4. Subscription services will continue to skyrocket.
Although subscription growth has slowed from earlier years, the industry is still growing by an impressive one percent per month. Food, beauty, apparel, and lifestyle subscription boxes remain the most popular, in that order.
With that said, the market seems to have plenty of space for niche subscriptions. Nicely Noted, a subscription stationary service, has held its own since 2012, despite charging $20 per month for three letterpress cards and stamps. With its own $21-per-month boxes, BarkBox has delighted more than 2 million dogs.
Whether they sell chew toys or software, companies with revenue-related resolutions should capitalize on this trend. Subscription-based businesses grow revenues 5.5 times quicker than their S&P 500 counterparts, in no small part because subscribers place three times more orders than do customers of non-subscription companies.

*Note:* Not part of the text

First-principles data

HISS predicts that Ga$_3$Hf$_4$SiTa$_4$ in P2, #3 (remark: doubtful: it includes the strain energy of another functional's geometry) has a formation energy referenced to the Ima2 phases of HfTaGa and HfTaSi of -5.297 meV atom⁻¹. r²SCAN+SOC gives Hf2Ta2GaSi in C2 (remark: doubtful: it includes the strain energy of another functional's geometry) a formation energy referenced to the Ima2 phases of HfTaGa and HfTaSi of -1.632 meV atom⁻¹.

5. Socially irresponsible firms will struggle.
Corporate social responsibility has been gaining steam for years, but 2018 saw a star-studded vindication of the movement. Early in the year, Blackrock CEO Larry Fink told executives that his firm would take social responsibility into account when allocating funds. That same month, Mark Zuckerberg announced that Facebook would tweak its algorithms to prioritize posts from friends and family — even though, he warned, doing so would result in users spending less time on the platform.
In 2019 and into the future, expect social responsibility to be the table stakes of business. Firms that aren’t sure how to contribute should consider Patagonia’s CSR efforts. The outdoor brand takes an “all of the above” approach that includes employee volunteerism, selection of socially responsible suppliers, grants for environmental initiatives, and more.
Part of what makes New Year’s resolutions fun is their challenge. There’s no reason to make a year-long commitment to something that’s sure to come true anyway.
But businesses need more certainty than casual resolution-makers. There’s a difference between sinking one’s own time and money in something, and sinking employees’ time and investors’ money into it. In the latter case, it’s important that the payoff is at least likely.
So go ahead, entrepreneurs: Make those resolutions — but be sure next year’s trends signal a smart investment.